Such measures are but the initiatory steps which ultimately lead to _restrictions of religious freedom_, and to commit the government to measures which are as foreign to its powers and purposes as would be its action if it should undertake to determine a disputed question of theology." The _Weekly Alta Californian_ of San Francisco, March 12, 1870, said:-- "The parties who have been recently holding a convention for the somewhat novel purpose of procuring an amendment to the Constitution of the United States recognizing the Deity, do not fairly state the case when they assert that it is the right of a Christian people to govern themselves in a Christian manner.

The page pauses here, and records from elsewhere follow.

ML-r2SCAN meta-GGA predicts that the (001) facet of Mg8Ir2Ag (C2/m) has an E_vac − E_F of 3.4 eV.
ML-HSE06 hybrid DFT gives S on Ag's site in AgScS2 (I41/amd) (remark: further charges may be stable) a (+/0) thermodynamic transition level above the valence band edge of 0.3 eV.
ML-r2SCAN meta-GGA gives BaPbHf2(BO3)4 (R-3c) an effective mass (holes) of 2.4 m0.
an ML model of a dielectric-dependent hybrid + spin-orbit coupling gives the interface of β-Al1.25Ga0.75O3 with β-Al0.5In0.25Ga1.25O3 on β-Al0.25In0.25Ga1.5O3(001) (remark: this method failed a lab check) a band offset CBM(β-Al0.5In0.25Ga1.25O3) − CBM(β-Al1.25Ga0.75O3) of -0.9 eV.
ML-r2SCAN meta-GGA gives Ag2CaSnTe2S2 (C2) a high-frequency dielectric constant ε_∞ (r2SCAN) of 7.5.
ML-HSE06 hybrid DFT predicts that a vacant oxygen site in Sr2Y2O5 (C2/m) (remark: further charges may be stable) has a (+/0) thermodynamic transition level above the valence band edge of 4.1 eV.
ML-r2SCAN meta-GGA predicts that Ca5Ga2Pd (I4/mcm) has a bulk modulus of 35 GPa.
ML-r2SCAN meta-GGA predicts that BePO2N (P21) has an E_f of -2.0 eV atom⁻¹.
ML-r2SCAN+rVV10 with HSE06 band edges predicts that Re(0001) on Si3N4(0001) (α-silicon nitride structure) has an electron Schottky barrier of 3.9 eV.
ML-r2SCAN+rVV10 gives C-type Pr2O3 (110) on top of Al (110) (remark: this method failed a lab check) a work of separation of 1.8 J/m2.
ML-r2SCAN meta-GGA predicts that the (001) facet of MgCoGeO4 (Imma) (from the bulk band edges) has a valence band maximum below the vacuum level of 6.4 eV.
an ML model of a learned potential gives silicon tantalum strontium oxynitride glass (Si0.71Ta0.26Sr0.03O1.45N0.433) a density ρ of 3.9 g cm⁻³.
ML-HSE06 hybrid DFT predicts that Ho(TeO3)Cl (C2) (remark: 4f levels left out) has an estimated VBM–CBM gap of 4.9 eV.
ML-r2SCAN meta-GGA predicts that the Ni_P + P_Ni antisite pair in HfNiP (P-6m2) (charge: 0) has a swap energy ΔE_swap for two nearby atoms of 2.6 eV.
ML-r2SCAN meta-GGA predicts that V2SiC (R3m) has an electron-phonon resistivity at 300 K of 21 μΩ-cm.
ML-r2SCAN+rVV10 with HSE06 band edges gives Pd(111) on LiNbO3(11−20) (lithium niobate structure) an electron Schottky barrier of 1.4 eV.
ML-r2SCAN+rVV10 predicts that KLa3TmZrPSe10 (P21/c) has an E_f of -1.8 eV atom⁻¹.
ML-r2SCAN+rVV10 predicts that ML Bi2Te3 in contact with NbSe2 has a work of separation without relaxation of 0.3 J/m2.
ML-r2SCAN with HSE06's shift gives Se0.44W0.37As0.19 glass (remark: a learned potential made the glass; this method failed a lab check) an estimated optical gap E_opt from Tauc extrapolation of 1.9 eV.
ML-r2SCAN+rVV10 with HSE06 band edges gives Au (111) deposited on paratellurite-structured TeO2 (101) an electron Schottky barrier of 1.9 eV.
ML-r2SCAN+rVV10 predicts that Hf4H12C9N8 (P-31c) has an estimated VBM–CBM gap of 1.3 eV.
ML-r2SCAN meta-GGA predicts that Nb4Hg4Te3Se9 (Pna21) has a high-frequency dielectric constant ε_∞ (r2SCAN) of 13.
ML-r2SCAN meta-GGA gives Sr13Bi6O4 (P4mm) an estimated VBM–CBM gap of 0.8 eV.
ML-r2SCAN meta-GGA gives a film of ErSi on Ga2AsSb (001) a specific interfacial energy of -0.1 J/m2.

If we are not governing ourselves in a Christian manner, how shall the doings of our government be designated?
The fact is, that the movement is one to bring about in this country that union of church and State which all other nations are trying to dissolve." The N.Y._Independent_, Feb., 1870, spoke of the movement as having the same chance of success that a union of church and State would have.
The Champlain _Journal_, speaking of the incorporating the religious principle into the Constitution, and its effect upon the Jews, said:-- "However slight, it is the entering wedge between church and State.
If we may cut off ever so few persons from the right of citizenship on account of difference of religious belief, then with equal justice and propriety may a majority at any time dictate the adoption of still further articles of belief, until our Constitution is but the text book of a sect beneath whose tyrannical sway _all liberty of religious opinion will be crushed_." For a union of church and State, strictly so-called, we do not look.

In place of this, we apprehend that what is called "the image," a creation as strange as it is unique, comes in--not a State controlled by the church, and the church in turn supported by the State, but an ecclesiastical establishment empowered to enforce its own decrees by civil penalties; which, in all its practical bearings, amounts to exactly the same thing.

The direct aim of the movement is undoubtedly a union of church and State; a result which it will so nearly accomplish as to secure, by way of compromise, the erection of the image.
Some one may now say, As you expect this movement to carry, you must look for a period of religious persecution in this country; nay, more, you must take the position that all the saints of God are to be put to death; for the image is to cause that all who will not worship it shall be killed.
There would, perhaps, be some ground for such a conclusion, were we not elsewhere informed that in this dire conflict God does not abandon his people to defeat, but grants them a complete victory over the beast, his image, his mark, and the number of his name.